How to avoid tables being split between pages in a Document

Solution 1:

Document tree

If you look closely on the structure of a Google Doc, you'll notice that it is a tree data structure and not a document in a broader sense (though one might argue that chapter/section/paragraph is also a tree-like structure).

I suspect the abovementioned is the reason why the API lacks in page related methods - although they are likely be to added in the future

Since the document is a tree, the problem of determining when a page split occures can be reduced to calculating the point when the sum of child heights overflows the page height.

Problem subdivision

To correctly get the spot at which the split will occure (and keep track of such elements), we need to solve several subproblems:

  1. Get the height, width and margins of a page
  2. Traverse elements, keeping track of total height. At each step:
    1. Calculate full height of the element.
    2. Add the height to total, check if overflow happened.
---*---
▶ Work item
Using the page text on tables being split between pages, decide whether each statement agrees with it. Answer yes or no for each and quote the words that decide it.
1. A Google Doc has the structure of a tree.
2. The API already offers page related methods.
3. The first subproblem listed includes getting the margins of a page.

▶ Input data
---*---
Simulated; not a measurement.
{"formula": "LiTaO3", "space_group": "Pnma", "property": "Seebeck coefficient against doping and temperature", "of": {"carriers": "holes"}, "method": {"name": "Boltzmann equation at a constant relaxation time, on r²SCAN's bands with spin–orbit coupling", "program": "The DFT code and BoltzTraP2 26.3.1"}, "notes": ["BoltzTraP2 interpolated the bands from 118 k-points that symmetry leaves distinct, and misses further points near the edges by about 1 meV.", "Each mass is that of one parabolic band with as many holes and the same conductivity or Seebeck coefficient.", "The values without an axis are for grains of all orientations side by side.", "While one sign of carrier conducts, the coefficient depends on how the relaxation time changes with energy, and not on its length. The second set of values has scattering in proportion to the density of states, which in doped crystals missed measurements by more, nearly always falling short, and sometimes had the wrong sign.", "Doping only moves the Fermi level in the static crystal's bands, which is crude at 10²¹ per cm³. Phonon drag and polarons are left out, and whether the crystal can be so doped or so heated isn't calculated.", "The remaining notes are on the crystal's structure and ground state.", "In a wide-gap oxide of Ti, V, Nb, Ta, Mo or W, the gap in r²SCAN is typically 0 to 15% below the measured edge of absorption, by our tests."], "caution": "Some of these results are doubtful; see the notes after them.", "values": {"net_doping_per_cm3": [1e+18, 1e+19, 1e+20, 1e+21], "seebeck_coefficient_microvolt_per_K": {"300 K": [694, 497, 304, 141], "600 K": [792, 594, 396, 206], "900 K": [835, 637, 439, 243]}, "seebeck_coefficient_with_scattering_by_density_of_states_microvolt_per_K": {"300 K": [616, 418, 228, 88], "600 K": [740, 542, 347, 176], "900 K": [803, 605, 408, 220]}, "seebeck_coefficient_by_axis_microvolt_per_K": {"a": {"300 K": [709, 511, 318, 154], "600 K": [805, 607, 409, 216], "900 K": [842, 644, 446, 248]}, "b": {"300 K": [667, 469, 274, 100], "600 K": [752, 554, 357, 170], "900 K": [813, 615, 417, 228]}, "c": {"300 K": [660, 462, 267, 95], "600 K": [741, 543, 345, 156], "900 K": [796, 598, 400, 210]}}, "conductivity_over_relaxation_time_1e18_per_ohm_m_s": {"300 K": [0.0093, 0.093, 0.92, 8.9], "600 K": [0.0087, 0.087, 0.87, 8.5], "900 K": [0.0083, 0.083, 0.83, 8.2]}, "conductivity_over_relaxation_time_by_axis_1e18_per_ohm_m_s": {"a": {"300 K": [0.019, 0.19, 1.9, 21], "600 K": [0.021, 0.21, 2.1, 21], "900 K": [0.021, 0.21, 2.1, 21]}, "b": {"300 K": [0.0022, 0.022, 0.21, 1.7], "600 K": [0.0015, 0.015, 0.15, 1.3], "900 K": [0.0012, 0.012, 0.12, 1.1]}, "c": {"300 K": [0.0063, 0.062, 0.6, 4.5], "600 K": [0.0041, 0.041, 0.4, 3.3], "900 K": [0.0031, 0.031, 0.31, 2.8]}}, "fermi_level_below_the_valence_band_top_eV": {"300 K": [-0.14, -0.08, -0.02, 0.07], "600 K": [-0.34, -0.22, -0.1, 0.04], "900 K": [-0.56, -0.38, -0.2, -0.01]}, "conductivity_mass_in_electron_masses": {"300 K": [3.0, 3.0, 3.1, 3.2], "600 K": [3.2, 3.2, 3.2, 3.3], "900 K": [3.4, 3.4, 3.4, 3.5]}, "seebeck_mass_in_electron_masses": {"300 K": [4.7, 4.8, 4.9, 5.6], "600 K": [5.1, 5.1, 5.1, 5.0], "900 K": [4.7, 4.7, 4.7, 4.6]}, "highest_power_factor_over_relaxation_time_1e10_W_per_m_K2_s": {"300 K": 18, "600 K": 36, "900 K": 48}, "doping_at_that_power_factor_per_cm3": {"300 K": 1e+21, "600 K": 1e+21, "900 K": 1e+21}, "seebeck_coefficient_at_that_power_factor_microvolt_per_K": {"300 K": 141, "600 K": 206, "900 K": 243}, "gap_of_these_bands_eV": 3.18}, "structure": {"cell": {"a": 5.076, "b": 8.499, "c": 4.702}, "sites": [["Li", "4a", 0, 0, 0], ["Ta", "4c", 0.0564, 0.25, 0.4431], ["O", "4c", 0.3917, 0.25, 0.6924], ["O", "8d", 0.2022, 0.6023, 0.7068]], "relaxed_in": "r²SCAN", "starting_structure": "a calculated one from the Materials Project"}, "ground_state": {"method": "r²SCAN", "program": "dft", "energy_above_hull_meV_per_atom": 111, "magnetic_order": "none"}, "notes_on_the_results": {"notes": ["The bands have a gap of 3.18 eV, against a gap of 3.18 eV without spin–orbit coupling.", "Within 0.3 eV of their top, the valence bands have maxima at Γ (one valley), at the zone-boundary point k = (0, 0.5, 0) (one valley, 0.05 eV lower) and at a point near k = (0, 0, 0.29) (2 valleys, 0.29 eV lower). Here k is in the reciprocal axes of the conventional cell. Valleys with a barrier of under 15 meV between them count as one.", "The highest power factor is sought among the dopings of 10¹⁷ to 10²¹ per cm³ that give the coefficient the carriers' own sign, and leave the Fermi level within 0.5 eV of the gap. At 300, 600 and 900 K it is still rising at one of those limits.", "The remaining notes are on the crystal's structure and ground state.", "The crystal lies 111 meV per atom above another structure of this formula, a measured one (COD 2101846) in space group R3c."], "on_the_method": {"known_error": "In our only tests with gaps over 1 eV in r²SCAN, on three oxides and TiCoSb, whose gaps reach 2.2 eV, it fell short of all 14 measured coefficients, typically by a third."}}, "run_times": {"this_property": ["r²SCAN+SOC single point with band energies, 2 runs (20 atoms, 48 k-points): 15 s (bands at 50 k-points) and 23 s (bands at 92 k-points) on 16 vCPUs (AMD EPYC).", "BoltzTraP2, band interpolation and Boltzmann transport (20 atoms, 14 bands, 118 irreducible k-points): 4 s on 4 vCPUs (AMD EPYC).", "BoltzTraP2, band interpolation and search for valleys (20 atoms, 14 bands, 118 irreducible k-points): 2 s on 4 vCPUs (AMD EPYC).", "Together these used 11 vCPU-minutes."]}}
---*---
▶ Written answer
1. Yes: "it is a tree data structure"
2. No: "the API lacks in page related methods"
3. Yes: "Get the height, width and margins of a page"